Learning Deep Generative Models of Graphs
Yujia Li, Oriol Vinyals, Chris Dyer, Razvan Pascanu, Peter Battaglia
TL;DR
This paper introduces a general, deep generative model for graphs that operates in a sequential manner using graph nets to maintain structure-aware representations. It defines three decision modules to incrementally build graphs by adding nodes, adding edges, and connecting to existing nodes, with isomorphism-invariant propagation enabling context-aware probabilities. The approach is evaluated on synthetic graph generation, molecule generation, and conditional graph generation, outperforming Erdős–Rényi and LSTM baselines in many settings and showing strong capabilities with conditioning and in handling graph symmetries. The work highlights practical challenges around ordering, long generation sequences, and scalability, and outlines promising directions such as learning orderings, coarse-to-fine generation, and reinforcement-learning–based objective optimization.

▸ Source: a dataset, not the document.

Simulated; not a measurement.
{"formula": "C2H8N5O3P", "space_group": "P2_1/c", "property": "Bader charges", "method": {"name": "r²SCAN+rVV10, with Bader's analysis of the density", "program": "our DFT code", "known_error": "In our tests on over 100 crystals, our DFT code's and VASP's mean charges of an element differed by 0.01 e in the median, and by about 0.3 e at most, in perchlorates, where our DFT code's match a calculation with all the electrons."}, "notes": ["Sites are numbered by element in the order of the structure's list, and are given only where an element's atoms differ by 0.05 e or more.", "A Bader charge is not an oxidation state: in a salt it's usually smaller, and in an alloy it also counts how the atoms share the space.", "Our own script averages the atoms' charges, and gives any maximum of the density on a bond between two like atoms of a non-metal or metalloid to those atoms.", "The remaining notes are on the crystal's structure and ground state.", "In a crystal of molecules, the gap in r²SCAN+rVV10 was typically 35 to 45% narrower than by G₀W₀ in our tests."], "values": {"mean_charges_e": {"C": 1.72, "H": 0.4, "P": 3.66, "O": -1.52, "N": -1.15}, "charges_of_unlike_sites_e": {"C1": 1.77, "C2": 1.67, "H1": 0.53, "H2": 0.56, "H3": 0.56, "H4": 0.5, "H5": 0.49, "H6": 0.49, "H7": -0.58, "H8": 0.67, "O1": -1.54, "O2": -1.48, "O3": -1.54, "N1": -0.93, "N2": -0.82, "N3": -1.35, "N4": -1.36, "N5": -1.31}, "mean_basin_volumes_Å3": {"C": 4.7, "H": 3.4, "P": 3.8, "O": 18.1, "N": 15.4}}, "structure": {"cell": {"a": 8.012, "b": 11.395, "c": 7.605, "beta": 94.99}, "sites": [["C", "4e", 0.0294, 0.0961, 0.2882], ["C", "4e", 0.1653, 0.5079, 0.3842], ["H", "4e", 0.1081, 0.2645, 0.3389], ["H", "4e", 0.1309, 0.569, 0.8783], ["H", "4e", 0.1486, 0.6961, 0.3799], ["H", "4e", 0.22, 0.1529, 0.4596], ["H", "4e", 0.3595, 0.0817, 0.9995], ["H", "4e", 0.3606, 0.5668, 0.5465], ["H", "4e", 0.4518, 0.6089, 0.1886], ["H", "4e", 0.4621, 0.1537, 0.7095], ["P", "4e", 0.4328, 0.6837, 0.0417], ["O", "4e", 0.2545, 0.6817, 0.9603], ["O", "4e", 0.443, 0.1246, 0.5831], ["O", "4e", 0.4979, 0.6955, 0.5973], ["N", "4e", 0.0378, 0.5193, 0.8117], ["N", "4e", 0.0832, 0.0768, 0.7979], ["N", "4e", 0.1001, 0.6159, 0.3353], ["N", "4e", 0.1255, 0.1772, 0.3695], ["N", "4e", 0.293, 0.0063, 0.0097]], "relaxed_in": "r²SCAN+rVV10", "starting_structure": "a measured one from the Crystallography Open Database"}, "ground_state": {"method": "r²SCAN+rVV10", "program": "our DFT code", "energy_above_hull_meV_per_atom": 131, "magnetic_order": "none"}, "run_times": {"this_property": ["Our DFT code, r²SCAN+rVV10 single point with Bader charges (76 atoms, 60 k-points): 40 s on 16 vCPUs (Intel Xeon)."]}}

Overall, it demonstrates that graph nets can enable flexible, expressive generative modeling over arbitrary graphs, with significant implications for domains like chemistry and natural language processing.
Abstract
Graphs are fundamental data structures which concisely capture the relational structure in many important real-world domains, such as knowledge graphs, physical and social interactions, language, and chemistry. Here we introduce a powerful new approach for learning generative models over graphs, which can capture both their structure and attributes. Our approach uses graph neural networks to express probabilistic dependencies among a graph's nodes and edges, and can, in principle, learn distributions over any arbitrary graph. In a series of experiments our results show that once trained, our models can generate good quality samples of both synthetic graphs as well as real molecular graphs, both unconditionally and conditioned on data. Compared to baselines that do not use graph-structured representations, our models often perform far better. We also explore key challenges of learning generative models of graphs, such as how to handle symmetries and ordering of elements during the graph generation process, and offer possible solutions. Our work is the first and most general approach for learning generative models over arbitrary graphs, and opens new directions for moving away from restrictions of vector- and sequence-like knowledge representations, toward more expressive and flexible relational data structures.